By default, Tabby operates in int8 mode with CUDA, requiring approximately 8GB of VRAM for CodeLlama-7B.

For ROCm the actual limits are currently largely untested, but the same CodeLlama-7B seems to use 8GB of VRAM as well on a AMD Radeonβ„’ RX 7900 XTX according to the ROCm monitoring tools.

What GPUs are required for reduced-precision inference (e.g int8)?
  • int8: Compute Capability >= 7.0 or Compute Capability 6.1
  • float16: Compute Capability >= 7.0
  • bfloat16: Compute Capability >= 8.0

To determine the mapping between the GPU card type and its compute capability, please visit this page

How to utilize multiple NVIDIA GPUs?

Tabby only supports the use of a single GPU. To utilize multiple GPUs, you can initiate multiple Tabby instances and set CUDA_VISIBLE_DEVICES (for cuda) or HIP_VISIBLE_DEVICES (for rocm) accordingly.

My AMD device isn't supported by ROCm

You can use the HSA_OVERRIDE_GFX_VERSION variable if there is a similar GPU that is supported by ROCm you can set it to that.

For example for RDNA2 you can set it to 10.3.0 and to 11.0.0 for RDNA3.

How can I use my own model with Tabby?

Please follow the Tabby Model Specification to create a directory with the specified files. You can then pass the directory path to --model or --chat-model to start Tabby.

Can I use local model with Tabby?

Tabby also supports loading models from a local directory that follow our specifications as outlined in MODEL_SPEC.md.

Is it safe to put Tabby root directory on NFS filesystem?

No, it is not recommended to put Tabby's root directory on an NFS filesystem.

Tabby depends on SQLite for its database operations, and SQLite requires proper file locking mechanisms to ensure data integrity.
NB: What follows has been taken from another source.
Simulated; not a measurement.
{"what": "The passage of one Ga atom through monolayer h-BN with a 21.8° tilt boundary of pentagons and heptagons, with B–B bonds.", "series": ["Metals through monolayer h-BN with a 21.8° tilt boundary of pentagons and heptagons, with B–B bonds (the metal changes)", "Ga through openings in monolayer h-BN (the opening changes)"], "method": "Plane-wave PAW DFT in our DFT code, with a smooth cutoff about 510 eV, Gaussian smearing of 0.01 eV, a dipole correction and a search for lower electronic states at each minimum and top. Structures, and every value that names no other method, are from r²SCAN+rVV10 on Γ alone, at its own lattice constant. The values of HSE06+rVV10, rev-vdW-DF2, RPBE are single points at those structures, and not their own minima or saddles. HSE06's rVV10 has our DFT code's own fitted damping. RPBE has no dispersion. The periodic cell is neutral, with one guest, and the sheet free-standing, with no substrate, metal film or field. Energies are static, with no zero-point or thermal terms, and with collinear spin and no spin–orbit coupling.", "search": "The learned potential PET-MAD-S 1.6 proposed the structures: it dropped the atom on up to ten spots of each face (or of one, where they're alike) and put it at 16 random places in the sheet, all within 2.3 Å of the defect's middle, and relaxed 7 ways through, of which 1 had its minima relaxed in DFT. The minima and tops given here were then relaxed in r²SCAN+rVV10, with every atom free and the cell fixed, the tops by a climbing elastic band. The atom was also dropped into the widest channel in r²SCAN+rVV10 itself. The path is the lowest over all those hops, which may be joined through copies by symmetry. Hops that looked far lower than the highest weren't climbed. No path was tried on which the atom stays behind in place of one of the sheet's, so a lower route may exist.", "lab_check": "The barriers are unchecked, as we found no measured one for a metal's passage through a known opening. Against related measurements, mostly on supported sheets or bulk crystals, r²SCAN+rVV10 missed two of our marks. Taking a top under the free atom's energy plus 0.3 eV as passable, it gave 4 of 5 reported outcomes (3 of them inferred with DFT's help), but not the only one that was blocked, Au at bilayer silica. For K on graphene it gave a binding 46% (0.46 eV) stronger, and a height just over 7% lower, than those on graphite, against marks of 25% and 7%. It met our marks on 6 bond lengths in graphene's holes (1.2% off on average; 4 are EXAFS fits of N-doped carbon powders) and on adatoms' sites and magnetism (5 of 6 right, but not Co's site).", "known_errors": "The search can miss a lower path or minimum. A second one, with other random starts and twice the effort, moved 5 of 58 random cases' barriers by over 0.1 eV: one down by 0.4 eV (53%), and four up by 8 to 14%. Another learned potential led DFT to a barrier over 0.1 eV lower in 2 of 27 (by 4 to 5%), and to such a deeper minimum in 1 of 28 (by 7% of its binding). Cells about twice as large moved 10 barriers by 0.05 eV on average (1.5% of their mean, but 45% of the smallest), and their binding energies by up to 7%, though the cases that depend most on the k-mesh weren't among them. In 4 cases VASP, on the same structures, differed by up to 0.02 eV in the barrier (at most 8%) and up to 0.13 eV in the binding energy (29% of that one).", "definitions": "A minimum counts if the guest has pulled none of the sheet's atoms from its place and lies within 3.1 Å of the defect's axis, or else only where no other was found. A landing is the lowest such one that an atom dropped from that side relaxed into, which can lie within the sheet, or at which the proposed paths stopped at over 0.5 Å from the middle on that side, if the way from there has the same top. A barrier is the path's top over that landing, so it leaves out the energy to get away again afterwards. The binding energy is the free atom's and the empty sheet's, less that of the deepest minimum that counts, which needn't lie on the path. A height is over the sheet's middle plane, as that lies about the atom. The solid metal is α-Ga.", "empty_sheet": {"cell": "B48N48", "unstrained_lattice_constant_A": 2.499, "faces_are_alike": false, "widest_straight_channel_radius_to_the_nuclei_A": 1.59, "buckling_A": 2.13, "cell_moment_muB": {"r²SCAN+rVV10": 0.0, "HSE06+rVV10": 0.0, "rev-vdW-DF2": 0.0, "RPBE": 0.0}, "highest_filled_and_lowest_empty_level_from_the_upper_vacuum_eV": {"r²SCAN+rVV10": [-5.38, -2.05], "HSE06+rVV10": [-5.95, -1.81]}, "about": "The cell holds two opposed boundaries, 9.7 Å apart, and its sides were relaxed before the guest came. The second has the other element's like bonds, and the levels can be its."}, "free_atom_moment_muB": {"r²SCAN+rVV10": 1.0, "HSE06+rVV10": 1.0, "rev-vdW-DF2": 1.0, "RPBE": 1.0}, "energies": {"barrier_from_above_eV": {"r²SCAN+rVV10": 4.57, "HSE06+rVV10": 4.72, "rev-vdW-DF2": 4.77, "RPBE": 4.59}, "barrier_from_below_eV": {"r²SCAN+rVV10": 4.29, "HSE06+rVV10": 4.45, "rev-vdW-DF2": 4.51, "RPBE": 4.25}, "binding_energy_eV": {"r²SCAN+rVV10": 1.07, "HSE06+rVV10": 1.02, "rev-vdW-DF2": 1.02, "RPBE": 0.61}, "top_over_the_free_atom_eV": {"r²SCAN+rVV10": 3.5, "HSE06+rVV10": 3.7, "rev-vdW-DF2": 3.74, "RPBE": 3.98}, "deepest_minimum_over_the_solid_metal_eV": {"r²SCAN+rVV10": 1.96}, "top_over_the_solid_metal_eV": {"r²SCAN+rVV10": 6.53}, "deepest_minimum_over_an_adatom_on_the_perfect_sheet_eV": {"r²SCAN+rVV10": -0.75, "HSE06+rVV10": -0.72, "rev-vdW-DF2": -0.71, "RPBE": -0.69}, "top_over_an_adatom_on_the_perfect_sheet_eV": {"r²SCAN+rVV10": 3.82, "HSE06+rVV10": 4.01, "rev-vdW-DF2": 4.05, "RPBE": 3.91}}, "agreement": {"barrier_from_above": "The 4 functionals span 0.20 eV (4% of r²SCAN+rVV10's value), and agree on the sign.", "binding_energy": "The 4 functionals span 0.46 eV (43% of r²SCAN+rVV10's value), and agree on the sign.", "top_over_the_free_atom": "The 4 functionals span 0.48 eV (14% of r²SCAN+rVV10's value), and agree on the sign."}, "rates": {"about": "log₁₀ of the passages a second of an atom at the upper landing, by Arrhenius's law with an assumed, and not calculated, attempt frequency of 10¹³ per second. It leaves out getting away on the far side, and the atom's leaving by easier ways.", "at_100_C": {"r²SCAN+rVV10": -48.7, "HSE06+rVV10": -50.7, "rev-vdW-DF2": -51.4, "RPBE": -49.0, "spread_in_decades": 2.7}, "at_400_C": {"r²SCAN+rVV10": -21.2, "HSE06+rVV10": -22.3, "rev-vdW-DF2": -22.7, "RPBE": -21.4, "spread_in_decades": 1.5}}, "landing_from_above": {"height_A": 2.36, "nearest_neighbours_A": {"N": [2.51, 2.52], "B": [2.52, 2.52, 2.66]}, "guest_hirshfeld_moment_muB": 0.37, "guest_bader_charge_e": 0.39, "largest_move_of_a_sheet_atom_A": 0.03, "cell_moment_muB": {"r²SCAN+rVV10": 1.0, "HSE06+rVV10": 1.0, "rev-vdW-DF2": 1.0, "RPBE": 1.0}, "highest_filled_and_lowest_empty_level_from_the_upper_vacuum_eV": {"r²SCAN+rVV10": [-3.76, -2.71], "HSE06+rVV10": [-3.96, -2.54]}}, "landing_from_below": {"height_A": -2.11, "nearest_neighbours_A": {"B": [2.47, 2.48]}, "guest_hirshfeld_moment_muB": 0.36, "guest_bader_charge_e": 0.4, "largest_move_of_a_sheet_atom_A": 0.08, "cell_moment_muB": {"r²SCAN+rVV10": 1.0, "HSE06+rVV10": 1.0, "rev-vdW-DF2": 1.0, "RPBE": 1.0}, "highest_filled_and_lowest_empty_level_from_the_upper_vacuum_eV": {"r²SCAN+rVV10": [-3.72, -2.73], "HSE06+rVV10": [-3.94, -2.58]}}, "top_of_the_path": {"height_A": -0.02, "nearest_neighbours_A": {"N": [1.8], "B": [1.9, 2.11, 2.21]}, "guest_hirshfeld_moment_muB": 0.14, "guest_bader_charge_e": 1.02, "sheet_bonds_opened": ["B–N from 1.52 to 3.32 Å"], "largest_move_of_a_sheet_atom_A": 1.76, "cell_moment_muB": {"r²SCAN+rVV10": 1.0, "HSE06+rVV10": 1.0, "rev-vdW-DF2": 1.0, "RPBE": 1.0}, "highest_filled_and_lowest_empty_level_from_the_upper_vacuum_eV": {"r²SCAN+rVV10": [-3.76, -2.6], "HSE06+rVV10": [-4.05, -2.45]}, "energy_of_bending_the_sheet_alone_eV": 6.84}, "path": {"about": "From above to below, in r²SCAN+rVV10. Energies count from the landing from above, and the images' include the smearing's entropy.", "steps": [{"minimum_eV": 0.0, "height_A": 2.36, "nearest_neighbours_A": {"N": [2.51, 2.52], "B": [2.52, 2.52, 2.66]}}, {"hop": "not climbed, as it looked far lower than the highest"}, {"minimum_eV": 0.21, "height_A": 2.27, "nearest_neighbours_A": {"B": [2.4]}}, {"hop": "climbed", "top_eV": 4.57, "images_height_A": [2.27, 2.27, 2.27, 2.06, -0.02, -2.16, -2.23, -2.14, -2.11], "images_eV": [0.21, 0.26, 0.43, 2.16, 4.57, 1.88, 0.65, 0.38, 0.28], "images_cell_moment_muB": [1.0, 1.0, 1.0, 1.0, 1.0, 1.0, 1.0, 1.0, 1.0]}, {"minimum_eV": 0.28, "height_A": -2.11, "nearest_neighbours_A": {"B": [2.47, 2.48]}}], "crosses_this_far_from_the_axis_A": 0.6}, "structures": {"about": "Cartesian positions in Å, from r²SCAN+rVV10, of the guest and of 24 of the sheet's atoms about its way.", "cell": [[13.252, 0.0, 0.0], [0.0, 19.331, 0.0], [0.0, 0.0, 14.0]], "empty": ["N 2.84 1.18 1.08", "B 0.93 -3.14 0.40", "B 1.44 0.83 1.02", "B 1.44 -0.83 1.02", "N 0.45 -1.79 0.70", "B 3.67 0.00 1.03", "N 2.84 -1.18 1.08", "N 2.35 -3.44 0.35", "B 3.33 -2.42 0.64", "B -0.96 -1.41 0.66", "N -3.78 -1.18 1.08", "B -3.30 -2.42 0.64", "N -1.87 -2.55 0.48", "B -2.95 0.00 1.03", "N -1.51 0.00 0.80", "N -3.78 1.18 1.08", "B -3.30 2.42 0.64", "N 0.00 -4.20 0.11", "B -1.41 -3.88 0.17", "N -1.87 2.55 0.48", "B -1.41 3.88 0.17", "N 0.45 1.79 0.70", "B -0.96 1.41 0.66", "B 0.93 3.14 0.40"], "landing_from_above": ["Ga 2.26 -0.01 3.25", "N 2.85 1.16 1.10", "B 0.93 -3.14 0.41", "B 1.43 0.81 1.01", "B 1.43 -0.81 1.02", "N 0.44 -1.80 0.70", "B 3.70 0.00 1.01", "N 2.85 -1.17 1.11", "N 2.35 -3.44 0.38", "B 3.33 -2.42 0.67", "B -0.96 -1.41 0.65", "N -3.78 -1.18 1.08", "B -3.30 -2.42 0.63", "N -1.88 -2.55 0.46", "B -2.95 0.00 1.02", "N -1.51 0.00 0.79", "N -3.78 1.18 1.08", "B -3.30 2.42 0.64", "N 0.00 -4.20 0.11", "B -1.41 -3.89 0.16", "N -1.88 2.55 0.47", "B -1.41 3.89 0.17", "N 0.44 1.80 0.70", "B -0.96 1.41 0.66", "B 0.93 3.14 0.41"], "landing_from_below": ["Ga 0.85 0.00 -1.31", "N 2.86 1.17 1.10", "B 0.93 -3.15 0.36", "B 1.46 0.81 0.95", "B 1.46 -0.81 0.94", "N 0.44 -1.79 0.64", "B 3.69 0.00 1.07", "N 2.86 -1.18 1.10", "N 2.35 -3.43 0.32", "B 3.33 -2.41 0.65", "B -0.97 -1.42 0.65", "N -3.78 -1.18 1.10", "B -3.30 -2.42 0.66", "N -1.88 -2.56 0.49", "B -2.95 0.00 1.04", "N -1.51 0.00 0.81", "N -3.78 1.18 1.10", "B -3.30 2.42 0.67", "N -0.01 -4.20 0.09", "B -1.41 -3.89 0.17", "N -1.88 2.56 0.50", "B -1.41 3.89 0.18", "N 0.44 1.79 0.64", "B -0.97 1.42 0.66", "B 0.93 3.15 0.37"], "top_of_the_path": ["Ga -0.53 -0.20 0.38", "N 2.76 1.00 0.82", "B 1.05 -3.16 -1.03", "B 1.33 0.75 0.67", "B 1.45 -0.75 -0.45", "N 0.58 -1.81 -1.06", "B 3.64 -0.01 0.30", "N 2.86 -1.03 -0.34", "N 2.46 -3.41 -0.85", "B 3.39 -2.33 -0.54", "B -0.83 -1.60 -0.87", "N -3.61 -1.14 0.60", "B -3.19 -2.32 -0.14", "N -1.85 -2.57 -0.73", "B -2.97 0.04 1.30", "N -1.62 0.31 1.73", "N -3.89 1.13 1.47", "B -3.40 2.47 1.49", "N 0.05 -4.21 -1.05", "B -1.37 -3.93 -0.91", "N -1.97 2.76 1.61", "B -1.47 4.05 1.22", "N 0.35 1.81 1.18", "B -1.07 1.65 1.63", "B 0.88 3.18 1.07"]}, "run_times": ["relaxation with r²SCAN+rVV10 in our DFT code (2 atoms): 4 s on 8 vCPUs (AMD EPYC).", "starting structures, relaxed by the learned potential PET-MAD-S 1.6 (96 atoms): 117 s on 4 vCPUs (AMD EPYC).", "relaxation with r²SCAN+rVV10 in our DFT code (96 atoms): 33 s on 16 vCPUs (AMD EPYC).", "r²SCAN+rVV10 relaxations in our DFT code, with searches for lower electronic states, 12 runs (96 to 97 atoms): 25 to 878 s each on 16 vCPUs (AMD EPYC, Intel Xeon).", "a search for resting places and paths, by the learned potential PET-MAD-S 1.6 (97 atoms): 648 s on 8 vCPUs (AMD EPYC).", "r²SCAN+rVV10 climbing elastic band in our DFT code, with a search for lower electronic states at its top (97 atoms): 1,376 s on 16 vCPUs (AMD EPYC).", "single points in our DFT code, with searches for lower electronic states, by r²SCAN+rVV10, rev-vdW-DF2, RPBE, 5 runs (1 to 97 atoms): 63 to 430 s each on 16 vCPUs (AMD EPYC, Intel Xeon).", "HSE06+rVV10 single point in our DFT code, started from r²SCAN+rVV10's, with searches for lower electronic states, 3 runs (97 atoms): 19 to 34 s each on one H100.", "single points in our DFT code, with searches for lower electronic states, by r²SCAN+rVV10 (96 atoms): 137 s on 16 vCPUs (Intel Xeon).", "HSE06+rVV10 single point in our DFT code, started from r²SCAN+rVV10's, with searches for lower electronic states, 2 runs (1 to 96 atoms): 18 to 30 s each on one H200.", "r²SCAN+rVV10 relaxation of the solid metal in our DFT code (4 atoms): 29 s on 8 vCPUs (Intel Xeon)."]}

Many networked filesystems, especially NFS, have broken or missing lock implementations that can lead to database corruption and unexpected behaviors.

For more technical details about this limitation, please refer to the SQLite documentation: Filesystems with broken or missing lock implementations.
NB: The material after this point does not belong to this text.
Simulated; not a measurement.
{"formula": "Mg(ClO4)2·2H2O", "space_group": "C2/m", "property": "spin–orbit splittings at the band edges", "method": {"name": "r²SCAN with spin–orbit coupling", "program": "dft", "known_error": "In our tests on 11 semiconductors with no atom heavier than tellurium, r²SCAN's split-off energies were typically 5% under the measured ones (in Carrier and Wei, arXiv:cond-mat/0403409), while its gaps are usually too narrow, and its spin splittings have had only one test against measurement (Sakano et al., arXiv:1205.3005)."}, "notes": ["The bands, and so the gap, were made self-consistent with spin–orbit coupling, with no atom moved.", "The crystal has an inversion, which with time reversal keeps every level twofold, so no band's spins are split.", "Coordinates of k are in the reciprocal axes of the conventional cell.", "The remaining notes are on the crystal's structure and ground state.", "The gap in r²SCAN+rVV10 is typically 20 to 30% too narrow, by our tests."], "structure": {"cell": {"a": 13.952, "b": 5.232, "c": 5.235, "beta": 108.26}, "sites": [["Mg", "2a", 0, 0, 0], ["H", "8j", 0.1539, 0.1484, 0.8249], ["Cl", "4i", 0.3754, 0, 0.6743], ["O", "4i", 0.1207, 0, 0.8675], ["O", "4i", 0.3243, 0, 0.8736], ["O", "4i", 0.3062, 0, 0.4061], ["O", "8j", 0.0598, 0.2756, 0.2922]], "relaxed_in": "r²SCAN+rVV10", "starting_structure": "a measured one from the Crystallography Open Database"}, "values": {"r²SCAN_gap_without_the_coupling_eV": 6.52, "r²SCAN_gap_with_the_coupling_eV": 6.52, "valence_top_at": "near k = (0.33, 0, 0.42)", "conduction_bottom_at": "Γ", "valence_spin_splitting_meV": 0, "valence_spin_splitting_coefficient_α_eV_Å": 0, "conduction_spin_splitting_meV": 0, "conduction_spin_splitting_coefficient_α_eV_Å": 0}, "ground_state": {"method": "r²SCAN+rVV10", "program": "dft", "energy_above_hull_meV_per_atom": 48, "magnetic_order": "none"}, "notes_on_the_results": {"notes": ["Without the coupling, neither edge is a threefold level that lies clear of the other bands, so no split-off energy is given.", "The remaining notes are on the crystal's structure and ground state.", "Its volume ends 6% smaller than in the measured structure from which it began. The calculation leaves out thermal and zero-point expansion."]}, "run_times": {"this_property": ["r²SCAN single point (17 atoms, 60 k-points): 12 s on 4 vCPUs (AMD EPYC).", "r²SCAN single point (17 atoms, 200 k-points): 6 s on 16 vCPUs (AMD EPYC).", "r²SCAN single point with band energies (17 atoms, 60 k-points, bands at 115 k-points): 10 s on 16 vCPUs (AMD EPYC).", "r²SCAN single point with band energies (17 atoms, 60 k-points, bands at 21 k-points): 10 s on 4 vCPUs (AMD EPYC).", "r²SCAN+SOC single point with band energies (17 atoms, 60 k-points, with a search for the band edges over many further k-points): 9 s on 16 vCPUs (AMD EPYC).", "Together these used 8.1 vCPU-minutes."]}}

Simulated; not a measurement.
{"formula": "C3H10N2O3", "space_group": "P2_1/c", "property": "refractive index and optical absorption", "method": {"name": "r²SCAN+rVV10 by independent particles, moved to HSE06's gap, without excitons, local fields, phonons or spin–orbit coupling", "program": "dft", "known_error": "In our tests on three crystals of molecules or rare-gas atoms the refractive index was 6 to 9% too high, partly because their relaxed cells are denser than the measured ones."}, "notes": ["The onsets rest on HSE06's gap, which is too narrow in such crystals, and leave out excitons, which lower a real edge and so take back much of that error, or reverse it. In our two tests, that gap lay 0.3 and 0.4 eV above the measured edge of absorption.", "The remaining notes are on the crystal's structure and ground state.", "In a crystal of molecules, the gap in r²SCAN+rVV10 was typically 35 to 45% narrower than by G₀W₀ in our tests."], "values": {"refractive_index_at_long_wavelengths": 1.58, "electronic_permittivity": 2.5, "refractive_index_at_589_nm": 1.59, "refractive_index_at_589_nm_by_polarisation": {"at 9° from a": 1.55, "along b": 1.6, "nearly perpendicular to the ab plane": 1.64}, "birefringence_at_long_wavelengths": 0.082, "birefringence_at_589_nm": 0.087, "abbe_number": 66, "onset_of_direct_absorption_at_1_per_μm_eV": 7.06, "onset_above_band_gap_eV": 0.31, "onset_of_direct_absorption_at_10_per_μm_eV": 7.56, "direct_absorption_at_589_nm_per_μm": 0, "efficiency_of_an_ideal_solar_cell_0.5_μm_thick_by_direct_absorption_percent": 0.0}, "structure": {"cell": {"a": 7.749, "b": 8.666, "c": 8.059, "beta": 98.96}, "sites": [["C", "4e", 0.1197, 0.009, 0.2475], ["C", "4e", 0.1521, 0.8372, 0.2278], ["C", "4e", 0.3187, 0.0993, 0.4975], ["H", "4e", 0.0116, 0.0205, 0.3185], ["H", "4e", 0.0442, 0.7122, 0.6407], ["H", "4e", 0.0806, 0.0595, 0.1235], ["H", "4e", 0.1593, 0.7231, 0.8473], ["H", "4e", 0.2881, 0.0256, 0.794], ["H", "4e", 0.3206, 0.1762, 0.2576], ["H", "4e", 0.3191, 0.6944, 0.1211], ["H", "4e", 0.3285, 0.6179, 0.5628], ["H", "4e", 0.354, 0.1205, 0.9614], ["H", "4e", 0.4232, 0.6779, 0.7586], ["O", "4e", 0.2535, 0.5003, 0.0846], ["O", "4e", 0.2932, 0.0263, 0.9173], ["O", "4e", 0.4258, 0.2045, 0.5586], ["N", "4e", 0.2705, 0.0954, 0.3274], ["N", "4e", 0.3176, 0.6925, 0.6625]], "relaxed_in": "r²SCAN+rVV10", "starting_structure": "a measured one from the Crystallography Open Database"}, "ground_state": {"method": "r²SCAN+rVV10", "program": "dft", "energy_above_hull_meV_per_atom": 64, "magnetic_order": "none"}, "notes_on_the_results": {"notes": ["Every transition is moved up by 1.16 eV, which makes the least direct gap 6.89 eV, as in HSE06. The band gap in HSE06 is 6.75 eV, and without phonons nothing is absorbed between the two.", "The transition across r²SCAN+rVV10's least direct gap, at Γ, is forbidden or nearly so: its Kane energy 2|p|²/m is under 0.01 eV. The first transition at that point whose mean Kane energy is 1 eV or more lies 0.93 eV higher.", "Some polarisation reaches 1 per μm at 6.96 eV, and at 7.29 eV all of them do, a spread of 0.34 eV. The first polarisation lies at 33° from a and the last at 40° from c, 74° apart.", "Up to 14 eV, the mean ε₂, smoothed by 0.1 eV, has peaks of 2.5 at 8.0 eV and 2.3 at 8.7 eV.", "The remaining notes are on the crystal's structure and ground state.", "Its volume ends 6% smaller than in the measured structure from which it began. The calculation leaves out thermal and zero-point expansion."]}, "run_times": {"this_property": ["HSE06 single point with band energies (72 atoms, 12 k-points, bands at 6 k-points): 23 s on 16 vCPUs (AMD EPYC).", "r²SCAN+rVV10 single point with independent-particle optics (72 atoms, 36 k-points, 18-point k-mesh for the optics, 256 bands, k·p interpolation between the k-points): 38 s on 16 vCPUs (AMD EPYC).", "r²SCAN+rVV10 single point with independent-particle optics (72 atoms, 36 k-points, 1 k-point for the optics, 112 empty bands): 17 s on 16 vCPUs (AMD EPYC).", "Together these used 21 vCPU-minutes."]}}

How do I enable debug logging in the Tabby server?

The Tabby server utilizes the RUST_LOG environment variable to control logging levels. To enable debug logging, you can set this variable when you start the server.

For example, if you are running Tabby from the command line, you can do so like this:

RUST_LOG=debug tabby serve

If you are using Docker, you can pass the environment variable using the -e flag:

docker run -e RUST_LOG=debug ...